1. Nothing feels authentic, I don't feel connected to what I’m doing. I feel cut off from myself, and what I’ve been trying to do just doesn’t feel connected to my values.
2. There’s no cohesion or clarity in the ideas. The structure isn’t working, it isn’t precise enough, and at the moment it’s full of contradictions.
3. The way I’ve always gone about things isn’t working; it’s as if I’m disconnected from my history and all I’ve learned and I’ve lost my bearings.
4. I have no sense of new possibilities; the ideas that are coming to me don’t seem to be forming any pattern, and I can’t move forward. I have no vision of where I’m going.
5. There’s no way this will connect with my audience – I don’t even feel sure who my audience is. I don’t see any point in making work that no one’s going to relate to.
6. I’m not getting things done; I’ve been wasting time on strategies that don’t work; nothing’s been ticked off my ‘to do’ list, the way I’ve been going about things has been ineffective and inefficient.
7. The problem is physical or practical. I need equipment or training to build my muscles, or time to research the history of how this has been done before. Everything’s on hold because I don’t have the resources or energy.
8. I want to test out my theories in the world; but things aren’t going well, somehow. I like jumping into a new environment, just trying something out and seeing what happens, but at the moment everything I try seems to end up as a damp squib.
Susan Cain’s Ted talk and book, Quiet, where she wrote about living as an introvert in a world of extraverts, brought the public’s attention to some of the differences between those who are energised by time alone, and those who are energised by being out and about in the world. In Mihaly Csikszentmihalyi’s research into creativity, he revealed that the successful creative people he had interviewed held a balance between introversion and extraversion and many other polarities.
What if the problem with creative block is that the terms we use to identify it are part of the problem?
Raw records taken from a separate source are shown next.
# Properties predicted by machine learning for materials that may not exist (not calculations)

SiGe3 covered by a-Mg0.8Nb0.2O1.3 | ML-r2SCAN with hybrid band edges (remark: a learned potential made the glass; this method failed a lab check) | electron barrier height 2.0 eV
orthorhombic YAlN2 [Pna21] | ML-r2SCANh | formation enthalpy -1.6 eV per atom
tetragonal LiAlSnS4 [I-4] | ML-DFT-r2SCAN | optical dielectric constant calculated with r2SCAN 4.6
rhombohedral RbCeSe2 [R-3m] | ML-r2SCAN+rVV10 and HSE06 | low-frequency dielectric constant 11
monoclinic Y2CaCo2 [C2/c] | ML-DFT-r2SCAN | bare plasma frequency ωpl 1.4 eV
amorphous Al49La27Si24 oxide | ML-DFT-r2SCAN (remark: a learned potential made the glass) | predicted Eg (with band tails) 4.3 eV
monoclinic Sn6Te5Se [C2/m], Se_i migration, path: the easiest | ML-r2SCAN+rVV10 on a learned potential's paths | Em 0.6 eV
monoclinic HfO2(11-1) [P21/c] | ML-DFT-r2SCAN | ionization potential (IP) 6.9 eV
Approximate values from a learned model for real and hypothetical materials (not calculations):

Calculations on CaMgN2O7 (P2_1/c, #14) (at 300 K) with ML-r2SCAN yield a lattice thermal conductivity of a polycrystal with 100 nm grains of 1.59 W m⁻¹ K⁻¹.
Calculations on CrF7MgRa (P2_1/c, #14) (at 300 K) with ML-r²SCAN+U yield a lattice thermal conductivity of a polycrystal with 100 nm grains of 1.47 W m⁻¹ K⁻¹.
With ML-r2SCAN, we obtain for H3OSb (P2_12_12_1, #19) (at 300 K) a lattice thermal conductivity of a polycrystal with 100 nm grains of 1.32 W m⁻¹ K⁻¹.
With ML-r2SCAN, we obtain for BaO7Pb2Ti2 (Imm2, #44) (at 300 K) a lattice thermal conductivity of a polycrystal with 100 nm grains of 2.18 W m⁻¹ K⁻¹.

Properties predicted by machine learning for known or invented materials:

ML-r2SCAN with HSE06 band edges run on TiNi2Ga on Si(111), with segregated P (remark: this method failed a lab check) finished: p-type SBH = 0.8 eV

ML-r²SCAN gives the largely disordered Y3Mo/a-Al2O3 interface, with 4.5 interfacial O atoms per nm² (remark: a learned potential made the glass; this method failed a lab check) an effective work function of the metal on the dielectric of 3.2 eV.
ML-r²SCAN predicts that Fe3RhP8 (space group P2/m) has a bulk modulus of 186 GPa.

# A fitted model's guesses for known or invented materials (not calculations)

ML-r2SCAN with HSE06 band edges gives interstitial H in Hf3N4 (I-43d) (in the growth that favours it most) (remark: further charges may be stable) a formation energy with the Fermi level at midgap of 1.92 eV.

ML-r2SCAN with HSE06 band edges predicts that a Ge dopant on an As site in As2 Pt1 Si3 (P1, No. 1) (defect formation energy minimized over growth conditions) (remark: further charges may be stable) has a formation energy with the Fermi level at midgap of 0.47 eV.

ML-r2SCAN+rVV10 with HSE06 band edges gives P on the Ga site in Be1 Ga1 P1 Se1 (R3m, No. 160) (defect formation energy minimized over growth conditions) (remark: further charges may be stable) a formation energy with the Fermi level at midgap of 2.13 eV.

an ML model of the study of a defect (r2SCAN+rVV10, against HSE06's band edges) gives Cl on Se's site in Sc2GeSe4 (Fd-3m) (remark: further charges may be stable) a ΔEf of the defect at midgap under optimal growth conditions for its formation of 0.91 eV.

an ML model of the study of a defect (r2SCAN, against HSE06's band edges) gives F at an interstitial site in Mg1 N2 Si1 (R-3m, No. 166) (remark: further charges may be stable) a ΔEf of the defect at midgap under optimal growth conditions for its formation of 6.72 eV.

ML-r2SCAN with HSE06 band edges predicts that a Zr dopant on a Sm site in F1 O1 Sm1 (P4/nmm, No. 129) (defect formation energy minimized over growth conditions) (remark: further charges may be stable) has a formation energy with the Fermi level at midgap of -0.37 eV.

ML-r2SCAN with HSE06 band edges gives a Sb dopant on a Ge site in Ge1 Si7 (P-43m, No. 215) (defect formation energy minimized over growth conditions) (remark: further charges may be stable) a formation energy with the Fermi level at midgap of 0.63 eV.

ML-r2SCAN+rVV10 with HSE06 band edges gives a vanadium dopant on a Hf site in Hf1 S3 Sn1 (Pnma, No. 62) (defect formation energy minimized over growth conditions) (remark: further charges may be stable) a formation energy with the Fermi level at midgap of 0.50 eV.

ML-r2SCAN+rVV10 with HSE06 band edges gives a missing Se atom in Mn1 Se2 Te2 Zn3 (P6_3/mmc, No. 194) (defect formation energy minimized over growth conditions) (remark: further charges may be stable) a formation energy with the Fermi level at midgap of 2.18 eV.

ML-r2SCAN with HSE06 band edges gives a F dopant on an O site in Ca1 O4 Sr3 (Cmmm, No. 65) (defect formation energy minimized over growth conditions) (remark: further charges may be stable) a formation energy with the Fermi level at midgap of -1.16 eV.

ML-r2SCAN+rVV10 with HSE06 band edges gives an In dopant on a Cd site in Cd1 Te1 (F-43m, No. 216) (defect formation energy minimized over growth conditions) (remark: further charges may be stable) a formation energy with the Fermi level at midgap of -0.05 eV.

ML-r2SCAN+rVV10 with HSE06 band edges predicts that a Tm dopant on a Te site in Cd3 Te4 Zn1 (I-42m, No. 121) (defect formation energy minimized over growth conditions) (remark: further charges may be stable) has a formation energy with the Fermi level at midgap of 3.03 eV.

I wonder if those variations on being blocked are better tackled at face value, or if we might look at reframing the problem in terms of one of the other statements. For example, rather than continuing to ask ourselves, “who am I”, we might put ourselves into a strange environment and learn more about ourselves and what we value from our responses to the new situation. Rather than doggedly working through a to-do list, we might spend time journaling or meditating to find out what actually holds meaning for us, and what is mere busyness for its own sake.
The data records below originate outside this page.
Compound & Symmetry & Case & Functional & Remark & Result \\
\hline
Ba2H2S & P-3m1 & - & ML-r²SCAN & - & estimated band gap 2.53 eV \\
Cu2Te & P43212 & I on Te's site, in the growth that favours it most & ML-r2SCAN with HSE06 band edges & further charges may be stable & defect formation enthalpy with the Fermi energy at midgap 1.44 eV \\
SrZr0.75Ti0.25O3/PbHfO3 on LaInO3(001) & - & - & an ML model of a dielectric-dependent hybrid with spin–orbit coupling & this method failed a lab check & ΔEc (PbHfO3 relative to SrZr0.75Ti0.25O3) -0.22 eV \\
bilayer Li2WSe4 & - & - & ML-r2SCAN+rVV10 & this method failed a lab check & W_sep 0.205 J/m^2 \\
HgLi2I4 & I-4 & - & ML-r2SCAN+rVV10 & - & mh* 1.50 mₑ \\
MgAg/α-Ga2O3(0001) contact & - & - & ML-r2SCAN with HSE06 band edges & this method failed a lab check & Ec − EF at the interface 0.09 eV \\
(0001)-oriented GaCdAgS3 surface & R-3 & - & ML-r²SCAN & - & ionisation energy 5.71 eV \\
In2NaKBr8 & I-4m2 & - & ML-r2SCAN+rVV10 & - & mh* 3.6 mₑ \\
MgCd3S4 & P-43m & neutral S vacancy, S-rich & ML-r2SCAN+rVV10 & - & defect formation enthalpy ΔHf 3.25 eV \\
AlIn/amorphous HfSiO4 interface & - & - & ML-r²SCAN & a learned potential made the glass; this method failed a lab check & effective metal work function 4.05 eV \\
AlP0.625As0.375–Mg0.5Hg0.5S heterointerface, strained to AlP (001) & - & - & ML-HSE06 with spin–orbit coupling & this method failed a lab check & ΔEc (Hg0.5Mg0.5S relative to AlAs0.375P0.625) -0.58 eV \\
Zr6CuC4 & Cmcm & - & ML-r²SCAN & - & modulus of elasticity in shear 114 GPa \\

# Estimates from a network trained on simulations for materials that may not exist (not simulated directly)

When Sb–Se–S glass (12 at.% Sb, 77 at.% Se and 11 at.% S) is calculated with ML-r²SCAN with HSE06's shift (remark: a learned potential made the glass; this method failed a lab check), the estimated Tauc band gap is 1.3 eV.
We ran ML-r²SCAN with HSE06's shift on hafnium zirconium tellurium oxide glass (Zr/(Hf+Zr+Te) = 0.33, Te/(Hf+Zr+Te) = 0.31) (remark: a learned potential made the glass; this method failed a lab check) and found that its estimated Tauc band gap is 4.1 eV.
When Si–As–Te–S glass (21 at.% Si, 24 at.% As, 33 at.% Te and 22 at.% S) is calculated with ML-r²SCAN with HSE06's shift (remark: a learned potential made the glass; this method failed a lab check), the estimated Tauc band gap is 1.2 eV.
We ran ML-r²SCAN with HSE06's shift on YZrTiLuOx glass (Y:Zr:Ti:Lu = 57:22:13:8) (remark: a learned potential made the glass; this method failed a lab check) and found that its estimated Tauc band gap is 4.6 eV.
When amorphous Bi92B8 oxide is calculated with ML-r²SCAN with HSE06's shift (remark: a learned potential made the glass; this method failed a lab check), the estimated Tauc band gap is 3.0 eV.
We ran ML-r²SCAN with HSE06's shift on Si-Mg-O-N glass (cation ratio Si:Mg = 78:22, N/(N+O) = 0.08) (remark: a learned potential made the glass; this method failed a lab check) and found that its estimated Tauc band gap is 6.2 eV.
We ran ML-r²SCAN with HSE06's shift on amorphous Ge33As16Sb7Te44 (remark: a learned potential made the glass; this method failed a lab check) and found that its estimated Tauc band gap is 0.5 eV.
When Ge–As–Sb–Se glass (11 at.% Ge, 10 at.% As, 12 at.% Sb and 67 at.% Se) is calculated with ML-r²SCAN with HSE06's shift (remark: a learned potential made the glass; this method failed a lab check), the estimated Tauc band gap is 1.6 eV.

In the first example the problem is framed in introvert terms and an extraverted solution has been suggested; in the second, it’s the reverse. The change is from going inside ourselves for answers to looking out towards the world; or from searching for a solution outside ourselves to looking within.
In their podcasts and articles, the creators of personalityhacker.com use the *Myers-Briggs test* - a psychometric test - which they’ve developed to help “to understand what drives you, [which] is key to getting where you want to go.” They provide in depth information on how we can best work with both our introverted and extraverted sides. You can find out your type, and through delving deeper into the information they offer – specifically on the ‘car model’ - you can work out what strengths you are likely to be under using, and also where you might tend to get stuck in comfortable habits that don’t support growth or creativity. (A lot of their content is free.)
I definitely feel some resistance to shifting out of my preferred state, but as I've been looking back through my work - for a future retrospective - I can see that where the big creative movements have taken place, I had changed gear from my preference and created more of a balance, however temporary, between looking inside and looking outwards. We need both.
*The Myers-Briggs test was developed from Carl Jung’s ideas about the thinking/feeling, the intuition/sensation, and the extraversion/introversion polarities. Myers and Briggs added the polarity of judgement/perception.
Image: 'Mirror, Balcony Door", acrylic on canvas, 2005, Elise V Allan.